A cabinet meeting specifically aimed at upgrading our industrial competitiveness has been held for the first time since the launch of the Moon Jae-in government in May. The idea for such a meeting among the deputy prime minister for the economy, chairman of the Financial Service Commission, minister of trade, industry and energy as well as other offices related to the economy was devised in June 2016 by the Park Geun-hye administration, but a meeting was convened for the first time under the Moon administration. That suggests how little interest or will the government has on the critical subject of restructuring.

Under a belated outline for restructuring, the government will pursue corporate restructuring led by the market instead of the state, balancing financial and industry interests. The work of bailing out or turning around troubled companies will be left to creditor banks instead of state lenders and use means other than the capital markets and bankruptcy courts. For instance, state-owned banks and commercial lenders will jointly form a fund of 1 trillion won ($910 million) in the first half to buy out companies for restructuring.

The government will come up with an incentive package to promote more contributions from private equity funds to corporate restructuring. It set a new guideline on restructuring to examine whether a company should be liquidated or saved in view of the industry conditions and outlook instead of merely looking at its bottom line and financial state. The new policy is based on criticisms that more was lost by letting Hanjin Shipping go bankrupt on the basis of its debt levels and by dumping troubled companies entirely on state-owned lenders.

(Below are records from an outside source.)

Machine-learning estimates, not calculations

| Crystal | Symmetry | Case | Method | Remark | Result |
|---|---|---|---|---|---|
| C-type scandium oxide | - | H–Mn defect pair (H_i–Mn_Sc) | estimated DFT-HSE06 | - | binding energy (Mn_Sc′ + H_i• → (Mn_Sc-H_i)×, positive = bound) 0.65 eV |
| diamond cubic silicon | - | K–As defect pair (K_i–As_Si) | ML-DFT-HSE06 | shallow levels aren't counted | (+2/0) transition level below the conduction band 0.22 eV |
| rutile germanium dioxide | P4_2/mnm, no. 136 | S–Cu defect pair (S_O–Cu_Ge) | ML-DFT-HSE06 | shallow levels aren't counted | (+3/+2) triple donor level above the valence band 1.02 eV |
| c-boron nitride | - | Mo–C defect pair (Mo_B–C_B) | ML-predicted DFT-HSE06 | shallow levels aren't counted | (0/-1) acceptor level below the conduction band 0.91 eV |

Machine-learning estimates, not calculations

- beta-Si3N4 (space group P63/m, No. 176), Na-Al pair (Na_Si–Al_Si): ML-HSE06 (remark: shallow levels aren't counted) (-2/-3) thermodynamic transition level above the valence band edge 2.61 eV
- A-La2O3, vacancy-S pair (v_La–S_O): ML-HSE06 (remark: shallow levels aren't counted) (+1/-1) thermodynamic transition level above the valence band edge 2.6 eV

Machine-learning estimates, not calculations

Q: What does estimated r2SCAN+rVV10 give for the cubic La (111)/cubic PbSe (100) interface (remark: this method failed a lab check: work of separation)?
A: The ideal work of separation (W<sub>sep</sub>) is 1.7 J/m².

Task: estimate the estimated r2SCAN+rVV10 result for a Ga (010)/MnP-structured NiSi (011) stack (remark: this method has passed no lab check, and failed one on pairs that react).
Answer: separation work 2.2 J/m²

Task: estimate the estimated r2SCAN+rVV10 result for cubic Rb2PtCl6(111) deposited on trigonal CaMg2Bi2(0001).
Answer: ideal work of separation (W<sub>sep</sub>) 0.6 J/m²

Q: What does estimated r2SCAN+rVV10 give for a Cu (111)/wurtzite-structured GaN (10−10) stack (remark: this method failed its lab check)?
A: The separation work is 2 J/m².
Estimated by a model fitted to DFT

ML-predicted r2SCAN run on HfO2 (space group Pca21), Cd migration by the vacancy mechanism, polar orthorhombic, on Hf's site, paired with a vacancy of Hf, charge -6 finished: migration barrier = 2.33 eV
ML-estimated HSE06 run on cubic indium oxide, In monovacancy complexed with vanadium in an interstitial position finished: binding energy (positive means attraction) for neutral pair from neutral constituents = 5.83 eV
ML-HSE06 run on wurtzite aluminum nitride, O–O complex (O_N–O_N) (remark: shallow levels aren't counted) finished: (0/2+) transition level above the valence band = 4.26 eV
ML-predicted HSE06 run on α-quartz SiO2 (space group P3221), Ca on Si's site next to Sn on Si's site (remark: shallow levels aren't counted) finished: (-/0) acceptor level above the valence band = 2.84 eV
ML-estimated HSE06 run on diamond cubic silicon, Cl–Cu complex (Cl_Si–Cuᵢ) (remark: shallow levels aren't counted) finished: (0/+) donor level above the valence band = 0.64 eV
ML-predicted HSE06 run on wurtzite GaN (space group P63mc), Mg on Ga's site next to Y on Ga's site finished: binding energy (positive means attraction) for neutral pair from neutral constituents = 0.08 eV
ML-predicted HSE06 run on 4H-silicon carbide, Fe–vacancy complex (Fe_Si–V_Si) finished: binding energy (positive means attraction) for Fe_Si× + V_Si× -> (Fe_Si-V_Si)× = 0.53 eV
surrogate HSE06 run on rutile germanium dioxide, vacancy–Co complex (V_O–Coᵢ) (remark: shallow levels aren't counted) finished: (2+/3+) triple donor level above the valence band = 1.57 eV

Estimated by a model fitted to DFT

4H-SiC (P63mc), F_C-S_C pair | estimated HSE06 | fixed-charge binding energy (q = +2): 0.89 eV
monoclinic HfO2, nearest-neighbor pair of Se replacing an O atom and La on the Hf site | ML-HSE06 | charge-neutral pair binding energy: 1.62 eV
silicon, O interstitial defect next to a vanadium interstitial defect | estimated DFT-HSE06 | binding energy (O_i× + vanadium_i•• -> (O_i–vanadium_i)••, > 0 is attractive): 0.58 eV
monoclinic ZrO2 (P21/c), complex of gallium replacing a zirconium atom and a sodium atom at an interstitial site | surrogate HSE06 | binding energy with the Fermi level at mid-gap: 0.83 eV
β-Si3N4, Zr on Si's site next to interstitial Fe | ML-estimated HSE06 | binding energy for Zr_Si(-1) + Fe_i(0) → Zr_Si–Fe_i(-1): 0.9 eV
β-Ga2O3, C_Ga-F_O complex | surrogate HSE06 | binding energy (Fermi level at the host's own trapped hole's level): 0.22 eV
Hf0.5Zr0.5O2 in hafnia's polar orthorhombic form, with Hf and Zr in alternate (001) planes, carbon at a hafnium site beside silver at a hafnium site | estimated HSE06 | pair binding energy at total charge -3: 0.9 eV
sinoite (Si2N2O), Zn on Si's site next to a vacancy of N | estimated HSE06 | binding energy (positive if they attract) (Zn_Si(-2) + v_N(0) → Zn_Si–v_N(-2)): 1.3 eV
Rough figures, taken from calculations and perturbed at random.

Using approximate HSE06 with spin–orbit coupling, we find that the conduction band step from Zn₀.₁₈₇₅Mg₀.₈₁₂₅S to ZnSe₀.₈₁₂₅Te₀.₁₈₇₅ for Zn0.1875Mg0.8125S/ZnSe0.8125Te0.1875 on ZnSe(001) is about -0.16 eV.
For NbAu₂(10-11) on B(11-20) (remark: this method failed a lab check: a barrier's change between two metals on one substrate), the electron injection barrier expected from approximate r2SCAN+rVV10 with HSE06 band edges is about 2.3 eV.
Our approximate hybrid DFT (HSE06) estimate of the pairing energy (isolated defects minus complex) for neutral defects for Ge on Ga's site next to Sn on Ga's site in beta-Ga2O3 (C2/m) is about -0.41 eV.
Approximate hybrid DFT (HSE06) | the P-vacancy pair (P(Ge)–Va(O)) in alpha-quartz germanium dioxide (remark: P_Ge–v_O(0) is lower with its parts further apart) | charge-state transition level (+1/0) referenced to the VBM | 4.92 eV
Density functional theory with approximate hybrid DFT (HSE06) puts the ΔEm for 3D migration for Moᵢ diffusion in 3C-silicon carbide (F-43m, #216, +1 charge state, unpaired electrons: 1) at 1.7 eV.

Machine-learning estimates, not calculations

Calculations on a film of antifluorite Rh2P(111) on tetragonal MnIr(112) with ML-estimated r2SCAN+rVV10 yield a work per unit area to separate the interface into two free surfaces of 3.44 J/m². Calculations on a film of cubic YH2(111) on tetragonal BaMoO4(101) with ML-estimated r2SCAN+rVV10 (remark: this method failed a lab check: work of separation) yield a work per unit area to separate the interface into two free surfaces of 0.66 J/m².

But too much consideration of the industrial aspect could give more excuses to delay restructuring. The government said it would listen to opinions of all parties. But no one — shareholders, creditors and employees — is happy to agree to restructuring. The government said it will decide on actions on troubled mid-sized shipbuilders after it received a consultancy report. That too could be interpreted as an intent to put off an unpopular decision because of next year’s local elections.